The Internet has become an inexpensive and easy way for individuals and businesses to raise money for their activities. Congress recently passed the JOBS (Jumpstart Our Business Startups) Act, which directs the Securities and Exchange Commission (SEC) to create rules exempting crowdfunding from the securities registration laws. Part of this legislation included the CROWDFUND Act, which makes significant changes in current federal and state securities laws.
The CROWDFUND Act will allow entrepreneurs to raise capital by offering to sell interests in their businesses over the Internet. Under the CROWDFUND Act, a small business will be allowed to raise $1 million in a 12-month period by selling its securities to investors without registering that offering with federal or state securities regulators.
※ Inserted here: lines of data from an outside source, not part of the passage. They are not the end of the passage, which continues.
Computed values

We ran GGA-PBEsol on orthorhombic AlCuNi (space group Imma, No. 74) (at a pressure of 6 GPa) and found that its volume is 11.8 Å^3/atom.

When orthorhombic AgCNS is calculated with GW (G0W0 from r2SCAN), the calculated band-gap energy is 3.91 eV. As measured, AgCNS (C2/c) has a band gap of 3.4 eV (powder, nanostructure, diffuse reflectance).

We ran r²SCAN on Lu6Se5 (space group C2/m) (+0.8% biaxial strain in the (001) plane) and found that its electronic density of states near the Fermi level (within about 0.4 eV) is 0.530 states/eV per atom, its E_strain is 0.991 meV atom⁻¹ and its average in-plane stress (tensile positive) is 0.918 GPa.

We ran r²SCAN on rhombohedral Zn2Hg2S3Te (space group R3m, No. 160) ((11-20) in-plane biaxial strain of -0.5%) and found that its E_strain is 0.314 meV atom⁻¹ and its average in-plane stress (tensile positive) is -0.430 GPa.

When rhombohedral CuCoLu2O6 (space group R-3, No. 148) is calculated with PET-OMat-S (machine-learned potential), the polycrystalline shear modulus in the Voigt-Reuss-Hill approximation is 35.29 GPa, the Hill Young's modulus EH is 96.39 GPa, the elastic modulus C11 is 242.3 GPa, the elastic modulus C12 is 153.0 GPa, the elastic modulus C13 is 64.99 GPa and the elastic modulus C33 is 129.6 GPa.

When orthorhombic Mo5NbTi (space group Fmm2, No. 42) (ε_[010] = -0.5%, uniaxial) is calculated with MACE-MPA-0 (machine-learned potential), the volume is 16.2 Å^3/atom.

We ran LDA on orthorhombic Pt3Zr2 (space group Immm, No. 71) (fixed Nb2Pt3 cell) and found that its calculated band-gap energy is 0.00 eV.

When orthorhombic ZrHf2GeO8 (space group Cmmm, No. 65) is calculated with rSCAN, the calculated direct band gap is 3.002 eV.

We ran PBEsol0 on Be8CoIrAl2 (space group P-4m2) (+0.5% uniaxial strain along [100]) (remark: doubtful: the k-points may have missed a band edge, or a crossing of bands) and found that its calculated band-gap energy is 1.34 eV.

When Na2VS2F (space group C2/m) (at 8 GPa) is calculated with GGA-PBEsol, the electronic density of states near the Fermi level (within about 0.4 eV) is 0.344 states/eV per atom and the maximum atom-resolved spin moment is 0.774 Bohr magnetons.

When stannite Cu2HgGeS4 (space group I-42m) (-3% biaxial strain in the (110) plane, other dimensions held) is calculated with MACE-MPA-0+D3(BJ) (machine-learned potential), the E_strain is 19.47 meV atom⁻¹ and the average in-plane stress (tensile positive) is -5.684 GPa.

When tetragonal Pt5MnSb (space group P4/mmm, No. 123) is calculated with LDA, the electronic density of states near the Fermi level (within about 0.2 eV) is 0.452 states/eV per atom, the spin polarization near the Fermi level is 46.28 %, the polycrystalline shear modulus in the Voigt-Reuss-Hill approximation is 81.10 GPa, the Hill Young's modulus EH is 216.8 GPa, the elastic modulus C11 is 304.3 GPa and the elastic modulus C12 is 185.3 GPa.

When cubic CuTi3 (space group Pm-3m, No. 221) ((110) in-plane biaxial strain of +0.5%) is calculated with GGA-PBEsol, the electronic density of states near the Fermi level (within about 0.2 eV) is 1.671 states/eV per atom, the mean Fermi speed is 1.635 10⁵ m/s and the E_strain is 0.061 meV atom⁻¹.

When Hf3Zr3CoSb2 (space group P-62m) is calculated with HSE, the electronic density of states near the Fermi level (within about 0.2 eV) is 0.475 states/eV per atom, the polycrystalline shear modulus in the Voigt-Reuss-Hill approximation is 84.71 GPa, the Hill Young's modulus EH is 209.4 GPa, the elastic modulus C11 is 239.2 GPa, the elastic modulus C12 is 88.09 GPa and the elastic modulus C13 is 78.42 GPa.

When trigonal VMnCsF6 (space group P-31m, No. 162) is calculated with GGA-PBEsol, the volume is 18.2 Å^3/atom.

We ran r²SCAN on tetragonal Zn5Cu4 (space group I4/mmm, No. 139) ((001) in-plane biaxial strain of +2%) and found that its electronic density of states near the Fermi level (within about 0.2 eV) is 0.228 states/eV per atom and its average in-plane stress (tensile positive) is 1.299 GPa.

When trigonal Ga2NbZr3C2 (space group P3m1, No. 156) is calculated with PBEsol+DMFT, the max. long-lived d moment (PM state) is 0.077 Bohr magnetons, the maximum instantaneous local moment of a d shell is 1.696 Bohr magnetons and the quasiparticle mass enhancement is 1.031.

We ran SevenNet-0 (machine-learned potential) on tetragonal Zr2Ti2O (space group P4/mmm, No. 123) and found that its polycrystalline shear modulus in the Voigt-Reuss-Hill approximation is 52.58 GPa, its Hill Young's modulus EH is 141.6 GPa, its elastic modulus C11 is 238.0 GPa, its elastic modulus C12 is 96.43 GPa, its elastic modulus C13 is 113.1 GPa and its elastic modulus C33 is 265.8 GPa.

When tetragonal lithium aluminate (space group I-42d, No. 122) is calculated with LDA, the ΔHf is -3.10 eV/atom. In the lab, LiAlO2 (phase not stated) shows a formation enthalpy of -1189.6 kJ/mol, or -3.0823 eV/atom (298 K).

We ran HSE on CoNiInSb (space group Pmma) (-1.5% biaxial strain in the (100) plane) (remark: doubtful: the cells may be in different spin or electronic states, so their differences needn't come from the stated change) and found that its electronic density of states near the Fermi level (within about 0.2 eV) is 0.317 states/eV per atom, its spin polarization near the Fermi level is 1.38 % and its maximum atom-resolved spin moment is 1.553 Bohr magnetons.

We ran LMBJ on perovskite potassium tantalate ((110) in-plane biaxial strain of +1%) and found that its electron band mass is 0.55 m0. When unstrained KTaO3 (perovskite, Pm-3m) is measured, the electron mass is 0.8 m_e (density-of-states, Seebeck coefficient).

We ran GGA-PBEsol on trigonal Cu3Al4Co (space group P3m1, No. 156) and found that its total magnetic moment per atom is 0.07 Bohr magnetons per atom.

When wolframite-type gallium tantalate (space group P2/c, No. 13) ((010) in-plane biaxial strain of +2%) is calculated with HSE (remark: doubtful), the orientationally averaged effective hole mass (harmonic average) is 2.753 m0.

When rhombohedral HfMg2GeO6 (space group R3, No. 146) (ε_[0001] = +1.2%, uniaxial) is calculated with SCAN, the orientationally averaged effective hole mass (harmonic average) is 1.591 m0.

When tetragonal selenium dioxide (space group I4_1/amd, No. 141) is calculated with optB88-vdW, the energy relative to the P1 phase is 259.6 meV atom⁻¹.

When tetragonal yttrium titanium tantalate (space group P4_2nm, No. 102) is calculated with PET-OMat-S (machine-learned potential) (remark: without LO-TO splitting), the highest Γ-point phonon frequency is 789 1/cm.

We ran PET-OMAD-S (machine-learned potential) on orthorhombic Mg3Cd2S3Se2 (space group Imm2, No. 44) and found that its ΔHf is -1.04 eV/atom.

When orthorhombic GaZnLa (space group Imma, No. 74) is calculated with GGA-PBEsol, the K0 is 72 GPa.

When RhCu (space group Pm-3m) is calculated with PBEsol+DMFT, the max. long-lived d moment (PM state) is 0.327 Bohr magnetons, the maximum instantaneous local moment of a d shell is 1.261 Bohr magnetons and the quasiparticle mass enhancement is 1.383.

We ran HSE on orthorhombic GaScY2N4 (space group Cmmm, No. 65) (fixed Y2ScInN4 cell) and found that its calculated band-gap energy is 1.67 eV.

We ran r2SCAN0 on monoclinic AlFeLa2O6 (space group C2/m, No. 12) and found that its total magnetic moment per atom is 0.50 Bohr magnetons per atom.

When reidite (zirconium silicate) (space group I4_1/a, No. 88) (at a pressure of 16 GPa) is calculated with MS-PBEl, the volume is 9.4 Å^3/atom. When ZrSiO4 (I41/a) at ambient pressure is measured, the volume is 10.09 Å³/atom (diffraction).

However, the Act places limitations on how and to whom a small business can sell its securities. The Act directed the Securities and Exchange Commission to adopt rules within 270 days to implement a new exemption to allow securities sales through crowdfunding.
Once implemented, these rules will remove restrictions on start-up companies seeking investors over the Internet. Investors should be on the lookout for unscrupulous issuers and intermediaries who may attempt to engage in crowdfunding before the rules are written or misuse crowdfunding to steal from investors through false and misleading representations.
What is Crowdfunding?
Crowdfunding is an online money-raising strategy that began as a way for the public to donate small amounts of money, often through social networking websites, to help artists, musicians, filmmakers and other creative people finance their projects.
The concept has recently been promoted as a way of assisting small businesses and start-ups looking for investment capital to help get their business ventures off the ground. Traditionally, investment opportunities are offered by professionals, such as broker-dealer firms and investment advisers, who must recommend investments that are based on their clients' investment objectives and levels of sophistication.
Through crowdfunding, individuals will be able to invest in entrepreneurial start-ups through an intermediary, such as a broker-dealer or a "funding portal." A funding portal is a website, also called a "platform," that advertises the investment opportunities and facilitates the payment from the investor to the issuer. Some portals advertise a variety of investment opportunities on one website, allowing investors to select one or more projects. By law, "funding portals" are not allowed to provide investment advice.
What is a funding portal?
A funding portal is a website, also called a "platform," that advertises the investment opportunities and facilitates the payment from the investor to the issuer. Some portals advertise a variety of investment opportunities on one website, allowing the investor to select one or more projects in which to invest.